Moscow, 7 July: Experts link the growing number of terrorist acts in Dagestan of late to a crisis of power in the republic, social problems and radical extremists' activities.

"A whole number of factors are contributing to the growing number of terrorist acts and attacks on law-enforcers. Above all, there is a total crisis of power in Dagestan, as well as an obvious problem of preserving the power elite and ethnic problems," Aleksey Malashenko, a member of the science council of the Moscow Carnegie Centre, told Interfax on Thursday (7 July).

"The head of the State Council of Dagestan is a Dargin, the chairman of government is a Kumyk and the head of parliament is an Avar. There is a view that the Avars believe that the Dargins have been occupying the supreme post in the republic for too long," the political analyst said.

"Also, there is a huge gap between the authorities and society in Dagestan. The republic has terrible unemployment, not to mention corruption," Malashenko said.

Besides, he added, "Islamic opposition is operating in Dagestan, and criminal structures often use Islamic slogans". In his opinion, extremist Islamic groups operating in the republic and proximity to Chechnya are influencing the situation in Dagestan.

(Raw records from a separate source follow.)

Computed values

Compound; Symmetry; System; Theory; Remark; Result; experiment
tetragonal ZrSc2YSb2(1 0 0); I4mm; 4.2 Å slab; r2SCAN; -; WF 3.41 eV; -
tetragonal ZnSc4; I4/mmm; -; PET-OMat-S (machine-learned potential); without LO-TO splitting; highest Γ-point phonon frequency 196 cm⁻¹; -
tetragonal GaNiPdMn; I-4m2; -; PET-OMat-S (machine-learned potential); -; formation enthalpy -0.36 eV atom⁻¹; -
Ag4CdHgSi2Se2Te6; Cm; -; MACE-MPA-0+D3(BJ) (machine-learned potential); -; average volume per atom 29.5 Å^3/atom; -
8H-ZnS; P63mc; -; HSE06; -; "calculated largest energy gap near the Fermi level 3.296 eV; calculated occupied-unoccupied gap 3.296 eV"; band gap = 3.83 eV (8H)
orthorhombic Na4RbCsAs2; Pmm2; -; M06-SX; -; calculated Eg 0.42 eV; -
rhombohedral AlBN2(11-20); R3m; 8.5 Å slab; HSE06; -; E_surf 1.27 J/m²; -
tetragonal Al2NiRu2Ti; P4mm; gallium replacing aluminum (next to 5 Al, 4 Ni, 4 Ru and 1 Ti), on 1 of 8 sublattice sites; PBEsol; -; near-Fermi-level density of states (DOS, window half-width ≈ 0.4 eV) 0.429 states/eV per atom; -
tetragonal AgLi2AsS4(1 0 0); I-42m; 11.1 Å slab; r2SCAN; -; VBM depth below vacuum 6.15 eV; -
monoclinic Hf6C5O(0 1 0); C2/m; 14.6 Å slab; HSEsol; -; WF 3.67 eV; -
tetragonal AlNi12Si3; P4/mmm; -; PBEsol; -; "elastic modulus C33 333.1 GPa; elastic modulus C44 146.5 GPa; Poisson's ratio from the Hill-averaged bulk and shear moduli 0.289"; -
trigonal NbZrHfS6; P312; 2D form, layer count 1; HSEsol; -; near-Fermi-level density of states (DOS, window half-width ≈ 0.2 eV) 0.395 states/eV per atom; -
cubic CdLi2Sb(1 1 0); Fm-3m; 4.7 Å slab; r2SCAN; -; near-Fermi-level density of states (DOS, window half-width ≈ 0.2 eV) 0.378 states/eV per atom; -
monoclinic MoLiRbO4; Cc; cadmium replacing lithium, on 1 of 4 sublattice sites; r²SCAN+D3(BJ)-ATM; -; "net μ_spin per cell 1 μ_B; highest spin moment of any atom 0.158 μ_B"; -
monoclinic SrBa2B2O6(1 0 0); C2/m; 8.5 Å slab; r2SCAN; -; E_surf 0.87 J/m²; -
rhombohedral PtBi2NiO6; R3; -; PBEsol+U; -; highest spin moment of any atom 1.720 μ_B; -
Mg4Zn4S7Se; Pm; -; HSE06; -; "calculated largest energy gap near the Fermi level 3.242 eV; calculated occupied-unoccupied gap 3.242 eV"; -
monoclinic La5NO2Se2S2; C2/m; -; HSE06; -; calculated Eg 2.28 eV; -
Mo3InS3; P63/m; neutral S vacancy, 28-atom cell; PBEsol; -; calculated occupied-unoccupied gap 0.000 eV; -
cubic AlCoVTi(1 1 0); F-43m; 4.2 Å slab; PBEsol+SOC; -; magnetic moment 0.80 μ_B/atom; -
Cu2Sb-type MnAlGe; P4/nmm; -; r²SCAN-L; -; magnetic moment 0.62 μ_B/atom; saturation moment per atom = 0.567 μB (Cu2Sb type, spontaneous moment)
HfPtPd2; Cmcm; neutral Pd vacancy, 32-atom cell, from the pure elements; HSE06; doubtful: it includes the strain energy of another functional's geometry; ΔEf 2.32 eV; -
orthorhombic PdRuGeSi(0 1 0); Pmn21; 11.3 Å slab; r2SCAN; -; E_surf 2.09 J/m²; -
trigonal ordered Ga0.25Al0.75As; P3m1; neutral aluminum vacancy defect (site 1 of 6), 64-atom supercell; HSE06; doubtful: the moment doesn't fit the electron count, so bands are partly filled on this k-mesh; "calculated largest energy gap near the Fermi level 0.896 eV; calculated occupied-unoccupied gap 0.000 eV; net μ_spin per cell 1.5 μ_B; highest spin moment of any atom 0.287 μ_B"; undoped Ga0.25Al0.75As (alloy, F-43m): band gap = 2.0 eV (300 K, indirect, Schottky barrier photoresponse)
monoclinic AuCa2Ge2; C2/m; tantalum replacing calcium (11-fold site), on 1 of 12 sublattice sites; r2SCAN; -; substitutional energy 3.31 eV; -
orthorhombic Zn2CdS2Te; Imm2; -; MACE-MPA-0 (machine-learned potential); -; "polycrystalline shear modulus in the Voigt-Reuss-Hill approximation 20.66 GPa; VRH Young's modulus 54.68 GPa; Poisson's ratio from the Hill-averaged bulk and shear moduli 0.323"; -
WPt4Cu3; I4/mmm; (100) surface, 3.9 Å film; HSE06; -; WF 5.14 eV; -
monoclinic AgPd6Mn2(1 0 0); C2/m; 4.1 Å slab; PET-OMat-S (machine-learned potential); not the ground state; E_surf 1.57 J/m²; -
TiNbCN; C2/m; (001) surface, 15.5 Å film; MACE-MPA-0 (machine-learned potential); -; E_surf 1.31 J/m²; -
tetragonal MnCrNb2; P4/mmm; neutral chromium on the niobium site, supercell size: 32 atoms, reference: pure elements; PBEsol; -; ΔEf 0.67 eV; -
AlInBr6; C2; -; rev-vdW-DF2; -; energy of mixing ΔE_mix (reference states: InBr3 and AlBr3, both in space group C2/m) 6.203 meV/atom; -
ThCd2; P6/mmm; -; r²SCAN+D3(BJ)-ATM; -; calculated Eg 0.00 eV; -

"The number of Islamists in Dagestan has gone up. If in the past there were two or three jamaats (Islamic communities), now there are more than 10 of them. Besides, there is a popular view that most of rebels fighting in Chechen mountains are not Chechens but Dagestanis," Malashenko said.

"To change the situation in Dagestan the federal centre should revise its policy in the North Caucasus as a whole. Something has to be changed," he said.

Another expert, the president of the Institute of Geopolitical Information, Valeriy Manilov, believes that the growing number of terrorist acts in Dagestan is a result of outside factors as well as the inefficiency of the local law-enforcement agencies.

"The problem is of a complex nature and, above all, is a result of the inefficient work for quite a long time of the republic's law-enforcement agencies and the absence of a system for finding terrorist links," Manilov, who was first deputy chief of the Russian General Staff until 2001, said.

According to him, increased activities of extremist groups in Dagestan are connected among other things with the success of the special operations against rebel leaders in Chechnya.

"The increasing efficiency of the work of the agencies taking part in the counterterrorist operation in Chechnya, both army and special operations, and elimination of the ringleaders of bandit formations have forced the remaining terrorists to move outside the Chechen Republic," the expert said.

According to him, in order to reduce terrorist activities in Dagestan one should "eliminate the channels of financial and information support that are coming from the outside".

"A radical perestroika has already taken place in the North Caucasus security system, now it needs to be implemented in practice, so the gap between the word and the deed is removed," Manilov said.